Just finished reading Resident Aliens for the first time after Jordon mentioned it a couple of months back. What really bugs me is that Hauerwas and Willimon wrote this back in 1989 and I’m only reading it now. Reading this book earlier could have saved me from making many mistakes over the past 17 years.
It’s now on my must-read list of pastoral theology books, and it’s one I’ll return to often. It ties together some of the themes that have occupied me in the past few years (such as theocentric preaching and dying to ourselves as churches). If you haven’t read it yet, it’s worth picking up.
Pastors with half a notion of the gospel who get caught up in this web of buying and selling in a self-fulfillment economy one day wake up and hate themselves for it. We will lose some of our (potentially) best pastors to an early grave of cynicism and self-hate. What a pastor needs is a means of keeping at it, a perspective that enables the pastor to understand his or her ministry as nothing less than participation in the story of God.
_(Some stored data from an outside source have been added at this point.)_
Machine-learning estimates (not calculations)

Q: What does ML-r2SCAN give for Ta11In2W5C15N (P3m1)?
A: The formation energy per atom is -0.45 eV atom⁻¹.

Task: estimate the ML-r²SCAN+rVV10 with HSE06 band edges result for Pd(100)/1L-SnSe2 (remark: this method failed a lab check).
Answer: n-SBH 0.15 eV

Q: What does ML-r2SCAN give for Pt8In2P (P4/mmm)?
A: The bulk elastic modulus is 220 GPa.

Q: What does ML-r2SCAN give for tetragonal Ga5Cr (I4/mcm, #140)?
A: The formation energy per atom is 0.05 eV atom⁻¹.

Task: estimate the ML-HSE06 result for trigonal SrSi4O9 (P321, #150).
Answer: high-frequency relative permittivity 2.75

Task: estimate the ML model of a dielectric-dependent hybrid with spin–orbit coupling result for the LaAl0.25Lu0.75O3/Ca0.5Pb0.5SnO3 heterojunction on a (001) NaTaO3 substrate (remark: this method failed a lab check).
Answer: band offset VBM(LaAl0.25Lu0.75O3) − VBM(Ca0.5Pb0.5SnO3) -0.22 eV

Task: estimate the ML-r²SCAN+rVV10 result for amorphous Si70Zr30 oxide (remark: a learned potential made the glass).
Answer: per-atom formation energy -3.14 eV atom⁻¹

Task: estimate the ML-r2SCAN result for monoclinic SrCaB2O5 (P2_1/c, #14) (remark: without LO-TO splitting).
Answer: maximum zone-center phonon frequency (no LO-TO splitting) 1440 1/cm

Q: What does ML-r²SCAN with HSE06 band edges give for a vanadium dopant on a magnesium site in tetragonal CuMg2AlSe4 (I-42m, #121) (remark: further charges may be stable)?
A: The donor level (0/+) above E_v is 1.29 eV.

Q: What does ML-r²SCAN+rVV10 give for a trigonal HfCdB(11-20) slab (P-3m1, #164)?
A: The workfunction is 4.01 eV.

Task: estimate the ML-HSE06 result for the Pm_Zn defect in rhombohedral ZnTiO3 (R-3, #148) (remark: further charges may be stable; 4f levels left out).
Answer: donor level (0/+) above E_v 4.09 eV

Task: estimate the ML-r²SCAN+rVV10 result for the MoMnTeO6 bilayer (remark: this method failed a lab check).
Answer: work of adhesion 0.541 J m⁻²

Q: What does ML-r2SCAN give for a dilute Si impurity in hexagonal Nb (P6_3/mmc, #194)?
A: The heat of solution ΔH_sol from the pure element is -1.21 eV.

Task: estimate the ML-r²SCAN+rVV10 result for a hexagonal MnB2(11-22) slab (P6/mmm, #191).
Answer: workfunction 4.82 eV

Task: estimate the ML-r²SCAN+U and HSE06 result for orthorhombic YMoO3 (Pnma, #62).
Answer: static dielectric constant 19.4

Q: What does ML-r²SCAN+rVV10 give for cubic Ca(111)/hexagonal WSe2(0001) (remark: this method failed a lab check)?
A: The interfacial work of separation is 0.89 J m⁻².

Machine-learning estimates for possibly hypothetical materials.

ML-r2SCAN run on Sn2Sc3S6 (P-6m2) finished: interband ε2 (1.25 eV) = 2.08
Formula	Symmetry	System	Functional	Result
hexagonal Sc2Pd3S6	P63/mmc	-	ML-r²SCAN+rVV10	κL (avg., isotopically pure, 300 K, r2SCAN-BTE) 2.60 W m⁻¹ K⁻¹
HgZn2Te2Se	Cmc21	at 300 K	ML-r²SCAN+rVV10	κ_lat without phonon-isotope scattering 1.51 W m⁻¹ K⁻¹
Ti6S11(SH)2	C2/m	at 300 K	ML-r2SCAN	κ_lat without phonon-isotope scattering 3.5 W m⁻¹ K⁻¹
orthorhombic HfBaTeSe2	Pnma	temperature: 300	ML-r²SCAN+rVV10	κL (avg., isotopically pure, 300 K, r2SCAN-BTE) 1.31 W m⁻¹ K⁻¹
tetragonal Sn3CdBeSe8	I-42d	300 K	ML-r2SCAN	κ_lat without phonon-isotope scattering 2.05 W m⁻¹ K⁻¹
LiMgAsO4	Pnma	-	ML-r2SCAN	κL (avg., isotopically pure, 300 K, r2SCAN-BTE) 3.9 W m⁻¹ K⁻¹
tetragonal Mg4KSb3	P4/mmm	300 K	ML-r2SCAN	κ_lat without phonon-isotope scattering 1.83 W m⁻¹ K⁻¹
Mg2CuNiGe4Se12	R3	at 300 K	ML-r²SCAN+U	κ_lat without phonon-isotope scattering 1.81 W m⁻¹ K⁻¹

Approximate values from a learned model for possibly hypothetical materials (not first-principles results):

With ML-HSE06 hybrid DFT, we obtain for a (100) slab of Al₃Ba₂GeO₈ (space group P2₁) (from the bulk band edges) an E_vac − E_VBM of 4.80 eV.
With ML-HSE06 hybrid DFT, we obtain for the (10-1) surface of B12H10Eu2O16 (space group P21/m) (from the bulk band edges) an E_vac − E_VBM of 8.18 eV.
With ML-HSE06 hybrid DFT, we obtain for a (100) slab of BiF₆Y (space group Fm3̄m) (from the bulk band edges) an E_vac − E_VBM of 9.38 eV.
Calculations on a (100) slab of BrIK₄O (space group I4mm) (from the bulk band edges) with ML-r2SCAN meta-GGA yield an E_vac − E_VBM of 2.87 eV.
With ML-HSE06 hybrid DFT, we obtain for the (010) surface of SnTe (space group P212121) (from the bulk band edges) an E_vac − E_VBM of 4.66 eV.
Calculations on the (20-1) surface of K2WO4 (space group C2/m) (from the bulk band edges) with ML-HSE06 hybrid DFT yield an E_vac − E_VBM of 6.21 eV.
Calculations on the (0001) surface of NaPrTe2 (space group R-3m) (from the bulk band edges) with ML-r2SCAN+rVV10 (remark: 4f levels left out) yield an E_vac − E_VBM of 3.62 eV.
With ML-HSE06 hybrid DFT, we obtain for a (0001) slab of F₆H₈N₂Sn (space group P3̄m1) (from the bulk band edges) an E_vac − E_VBM of 10.17 eV.
Calculations on a (512̄) slab of AsSeTe (space group C2/m) (from the bulk band edges) with ML-r2SCAN+rVV10 yield an E_vac − E_VBM of 4.76 eV.
With ML-r2SCAN meta-GGA, we obtain for a (101̄1) slab of AlLa₃O₆ (space group R3̄) (from the bulk band edges) an E_vac − E_VBM of 4.69 eV.
Calculations on a (010) slab of Be₂O₃Zn (space group Fdd2) (from the bulk band edges) with ML-r2SCAN meta-GGA yield an E_vac − E_VBM of 6.76 eV.
With ML-r2SCAN+U, we obtain for the (01-1) surface of KFe2Mo3O12 (space group P-1) (from the bulk band edges) an E_vac − E_VBM of 5.58 eV.
Calculations on the (10-11) surface of Lu2Cr2SO12 (space group P3) (from the bulk band edges) with ML-HSE06 hybrid DFT yield an E_vac − E_VBM of 9.22 eV.
Calculations on a (103) slab of Br₆CoNaRb₂ (space group P1̄) (from the bulk band edges) with ML-r2SCAN+U yield an E_vac − E_VBM of 6.74 eV.
Calculations on a (010) slab of orthorhombic perovskite O₃ScY (from the bulk band edges) with ML-HSE06 hybrid DFT yield an E_vac − E_VBM of 5.56 eV.
Calculations on a (0001) slab of CN₂O₂Sn₂ (space group P3̄m1) (from the bulk band edges) with ML-HSE06 hybrid DFT yield an E_vac − E_VBM of 5.34 eV.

Ga3KCs2H12 (Cc); ML-r2SCAN; largest phonon frequency in the Brillouin zone 1934 cm⁻¹
Sr3Mg2Sc3P8Pd2 (Fmm2); ML-HSE06; crystallographic density Dx 4.0 g cm⁻³
(001) Co2SrSiN surface (Cmcm); ML-r2SCAN; scalar surface stress ½ Tr f (positive if tensile) 1.1 N/m
CaIF (P4/nmm); ML-r2SCAN+rVV10 shifted to the HSE06 gap; constringence 29
FeGeOS (Pca2_1); ML-r2SCAN shifted to the HSE06 gap; c-axis refractive index at 589 nm 2.8
PdSn4/AlP(110) metal-semiconductor junction; ML-r2SCAN with HSE06 band edges (remark: this method failed a lab check); Schottky barrier to the valence band 1.4 eV
Ti3C2N (Immm); ML-r2SCAN; reflectivity at 633 nm 34 %
ZnLa2ScS4 (P2/m); ML-r2SCAN+rVV10; hydrostatic bulk modulus 78 GPa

To the extent that the church and its leaders are willing to be held accountable to the story which is the gospel, ministry is the great adventure of helping to create a people worthy to tell the story and to live it. The faithful pastor keeps calling us back to God. In so doing, the pastor opens our imagination as a church, exposes us to a wider array of possibilities than we could have thought possible on our own.